10 Tips for Teen Dating Safety for Teens: 

  1. Keep an open line of communication with trusted adults and friends. 
  2. Always practice CONSENT (Consent = Permission for something to happen or agreement to do something). 
  3. NEVER leave your food or drink unattended. 
  4. Do not participate in drugs or alcohol of any kind. Take care of your body, spiritually and physically. You are sacred! 
  5. Have a “date buddy” for safety (Examples: Invite a friend or group of friends to join, go on a double date with a friend or ask a trusted adult to hang back). 
  6. Be aware of your surroundings, know where you are going and let a trusted adult know where you are going. Plan dates in public places that feel safe and familiar to you (Example: Share your location with a trusted adult on your device for safety). 
  7. Be aware of sharing personal information such as home address, work address, and phone number. Including online profiles, keep online dating and social media profiles safe from stalking and harassment opportunities by keeping your information private or unavailable.  
  8. Be cautious of sharing photos! Share only what you would be comfortable with someone else sharing; even if you ask to keep it private, there is always the possibility of them sharing the information you give.  

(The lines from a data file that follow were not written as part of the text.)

ilmenite-type ZnTiO3 (space group R-3), Se substituting for Ti, 1 in 8 / r2SCAN / substitution energy: 8.9 eV
monoclinic WIrRh (010) surface (space group No. 11), 6.5 Å film / r2SCAN / density of states within about 0.2 eV of the Fermi level: 1.121 states/eV per atom
rhombohedral ScBi2InO6 (space group No. 146), Pb on the Bi site (site 2 of 2), 1 in 8 / LDA / theoretical widest gap near the Fermi level: 2.282 eV / theoretical gap between filled and empty levels: 0.240 eV
tetragonal MgNiSi (space group No. 129) / PBEsol+DMFT / theoretical band gap: 0.0 eV
trigonal K2Hg2AsSb (space group No. 156), neutral K self-interstitial, 24-atom cell, from the pure elements / PET-OMAD-S (machine-learned potential) / formation energy: 0.2 eV
tetragonal hafnium monosulfide (110) surface (space group No. 109), 17.9 Å film / HSE06 / theoretical band gap: 0.3 eV
hexagonal Ta2IrAl3 (10-10) surface (space group No. 194), 8.9 Å film / r2SCAN / mean distance to the nearest neighbour: 2.595 Å / distance between the film's outermost nuclei: 7.651 Å / shortest distance between two atoms: 2.435 Å
tetragonal Nb4N5 (100) surface (space group No. 87), 3.4 Å film / r2SCAN / density of states within about 0.2 eV of the Fermi level: 0.286 states/eV per atom
In4Se3S2 (space group C2/m) / WC / density of states within about 0.4 eV of the Fermi level: 0.246 states/eV per atom
Mo2GaC MAX phase, As on the Ga site, 1 in 8 / HSE06 / density of states within about 0.4 eV of the Fermi level: 0.393 states/eV per atom
cubic Hf4BN3 (space group No. 221), neutral N self-interstitial, 32-atom cell / PBEsol / density of states within about 0.4 eV of the Fermi level: 0.247 states/eV per atom
Sr2Au4AgSn3 (space group P-4m2), neutral Sr-on-Sn antisite (5-fold site), 30-atom cell / PBEsol / density of states within about 0.4 eV of the Fermi level: 0.379 states/eV per atom
tetragonal CdHg2S3 (space group No. 119), neutral S vacancy (next to 2 Cd and 2 Hg), 30-atom cell / r²SCANh / theoretical widest gap near the Fermi level: 1.555 eV / theoretical gap between filled and empty levels: 1.555 eV
AgSeO3 (space group P-1), sheet, 1 layer / HSE12s (remark: doubtful: this k-mesh is coarse for a metal) / ionization potential: 7.4 eV
hexagonal Mg4Zn3 (0001) surface (space group No. 176), 9.2 Å film / PET-OMat-S (machine-learned potential) / surface energy: 0.5 J/m2
trigonal Mg3Zn3S4Te2 (space group No. 156), neutral Te vacancy (next to 4 Mg), 36-atom cell, from the pure elements / r²SCAN+rVV10 (remark: doubtful: it includes the strain energy of another functional's geometry) / formation energy: 2.6 eV
In2GaP3 (space group C2/m) / r²SCAN+D4+SOC / density of states within about 0.4 eV of the Fermi level: 0.462 states/eV per atom
Fe2Pt2Cu3Ni3 (space group Pm) / PBEsol / density: 11.95 g/cm³ / mean distance to the nearest neighbour: 2.481 Å / lattice constant a: 4.506 Å / lattice constant b: 2.611 Å / lattice constant c: 10.37 Å / β of the conventional cell: 98.38 °
tetragonal Zr2HF (space group No. 115) / LDA (remark: doubtful: it includes the strain energy of another functional's geometry) / energy of mixing from ZrH and ZrF in the P42/mmc structure: -49.37 meV/atom
tetragonal Al2SSe2 (space group No. 109), Cl on the S site, 1 in 6 / r2SCAN (remark: doubtful) / net spin moment of the cell: 0.333 μB / largest spin moment on one atom: 0.054 μB
orthorhombic CoCuInBi (space group No. 26) / PET-OMat-S (machine-learned potential) / lowest optical phonon at the zone centre (negative if imaginary): 59.93 cm⁻¹
tetragonal Ga2S2Te (space group No. 109), Cl on the Te site, 1 in 6 / r2SCAN / net spin moment of the cell: 1 μB / largest spin moment on one atom: 0.143 μB
hexagonal uranium sesquinitride (10-11) surface, 8.3 Å film / PBEsol+SOC / magnetic moment: 0.5 μB/atom
hexagonal Ta2AgAl3 (10-10) surface (space group No. 194), 13.4 Å film / r2SCAN / surface energy: 2.2 J/m2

  9. Carry safety devices with you like a whistle, pepper spray, phone etc. 
  10. Always Trust your GUT! If you feel unsafe, call or text a trusted adult or friend for help. In cases of emergency or immediate danger CALL 911.  

Teen Dating violence can have a negative effect on overall health and well-being throughout one’s life. Teen dating victims may engage in unhealthy behaviors, like drug and alcohol use or other unhealthy coping habits. Although the challenges that our tribal communities face may be staggering, there is a resilience building up within our Native youth. They are powerful, creative, innovative, and passionate. As we strive for violence free communities, we can protect our youth by engaging in healthy conversations and using every opportunity to educate and support them in their independence as they transition into adulthood to make the best decisions for themselves and those around them. We must pass on to our youth that Violence is Not Our Tradition!